[Set of tasks]
1. Decide whether each statement below agrees with the registration statement of Solaris Resources Inc. Reply yes or no to each, and quote the deciding words.
(a) The Registrant is marked as a large accelerated filer.
(b) The common shares to be registered have been reserved for issuance pursuant to options.
(c) The form is filed pursuant to General Instruction E to Form S-8.
2. Using the registration statement of Solaris Resources Inc., answer these questions, marking the answers in the same way.
(a) At which suite and street address are the principal executive offices?
(b) What is the full title given for the plans?
(c) How many common shares is the filing meant to register?

[Passage shown]
S-8 1 ea0220705-s8_solaris.htm REGISTRATION STATEMENT

 

 

SECURITIES AND EXCHANGE COMMISSION

WASHINGTON, D.C. 20549

 

FORM S-8

 

REGISTRATION STATEMENT

UNDER THE SECURITIES ACT OF 1933

 

Solaris Resources Inc.

(Exact name of Registrant as specified in its charter)

 

British Columbia, Canada   N/A
(State or other jurisdiction of Incorporation or organization)   (I.R.S. Employer Identification No.)

 

Suite 555, 999 Canada Place

Vancouver, British Columbia, Canada V6C 3E1

(Address of Principal Executive Offices)

 

SOLARIS RESOURCES INC. STOCK OPTION PLAN

(Full title of the plans)

 

Indicate by check mark whether the Registrant is a large accelerated filer, an accelerated filer, a non-accelerated filer, a smaller reporting company or an emerging growth company. See the definitions of “large accelerated filer,” “accelerated filer,” “smaller reporting company” and “emerging growth company” in Rule 12b-2 of the Exchange Act.

 

Large accelerated filer ☐   Accelerated filer ☐
Non-accelerated filer  ☒   Smaller reporting company  ☐
    Emerging growth company

 

If an emerging growth company, indicate by check mark if the registrant has elected not to use the extended transition period for complying with any new or revised financial accounting standards provided pursuant to Section 7(a)(2)(B) of the Securities Act. ☐

 

 

 

 

 

 

INTRODUCTORY STATEMENT

 

This Registration Statement on Form S-8 is filed pursuant to General Instruction E to Form S-8 by Solaris Resources Inc. (the “Registrant”), in order to register 16,256,549 common shares (“Common Shares”) which have been reserved for issuance pursuant to options (collectively, “Awards”) under the Solaris Resources Inc. Stock Option Plan (the “Plan”). Under the terms of the Plan, the Registrant is authorized to grant Awards for a number of Common Shares which, in combination with the Common Shares, may be up to, but may not exceed that number of Common Shares which represents 10% of the Registrant’s issued and outstanding Common Shares on a non-diluted basis from time to time.

[Given material]
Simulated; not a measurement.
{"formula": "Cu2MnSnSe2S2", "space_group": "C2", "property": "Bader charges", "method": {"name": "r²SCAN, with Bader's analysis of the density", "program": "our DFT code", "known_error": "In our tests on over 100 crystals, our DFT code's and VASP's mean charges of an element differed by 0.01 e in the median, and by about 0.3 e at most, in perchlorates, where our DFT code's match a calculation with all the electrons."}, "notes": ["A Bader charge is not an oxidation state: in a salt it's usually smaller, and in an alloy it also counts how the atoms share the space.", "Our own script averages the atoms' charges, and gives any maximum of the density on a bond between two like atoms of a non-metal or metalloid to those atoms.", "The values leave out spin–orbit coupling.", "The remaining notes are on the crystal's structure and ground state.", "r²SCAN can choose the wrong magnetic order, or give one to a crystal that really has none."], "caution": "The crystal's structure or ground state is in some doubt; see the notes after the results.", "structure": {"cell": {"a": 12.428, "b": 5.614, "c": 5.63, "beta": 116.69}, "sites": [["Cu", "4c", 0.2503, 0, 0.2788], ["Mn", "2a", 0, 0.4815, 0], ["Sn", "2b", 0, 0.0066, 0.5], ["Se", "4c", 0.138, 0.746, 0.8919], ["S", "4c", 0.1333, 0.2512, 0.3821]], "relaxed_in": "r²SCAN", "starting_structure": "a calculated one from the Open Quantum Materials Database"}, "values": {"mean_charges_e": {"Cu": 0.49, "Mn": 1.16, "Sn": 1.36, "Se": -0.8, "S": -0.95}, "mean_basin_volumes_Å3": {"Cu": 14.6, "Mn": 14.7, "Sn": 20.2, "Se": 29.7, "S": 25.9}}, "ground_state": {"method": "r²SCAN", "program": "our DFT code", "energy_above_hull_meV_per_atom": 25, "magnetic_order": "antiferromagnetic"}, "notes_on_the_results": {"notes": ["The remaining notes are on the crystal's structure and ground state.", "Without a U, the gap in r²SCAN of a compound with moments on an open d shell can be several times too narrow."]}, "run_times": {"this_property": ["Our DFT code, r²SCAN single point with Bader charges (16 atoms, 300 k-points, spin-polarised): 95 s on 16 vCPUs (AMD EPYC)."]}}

[Results for each task]
1.
(a) No: "Non-accelerated filer  ☒"
(b) Yes: "which have been reserved for issuance pursuant to options"
(c) Yes: "is filed pursuant to General Instruction E to Form S-8"

2.
(a) Suite 555, 999 Canada Place
(b) SOLARIS RESOURCES INC. STOCK OPTION PLAN
(c) 16,256,549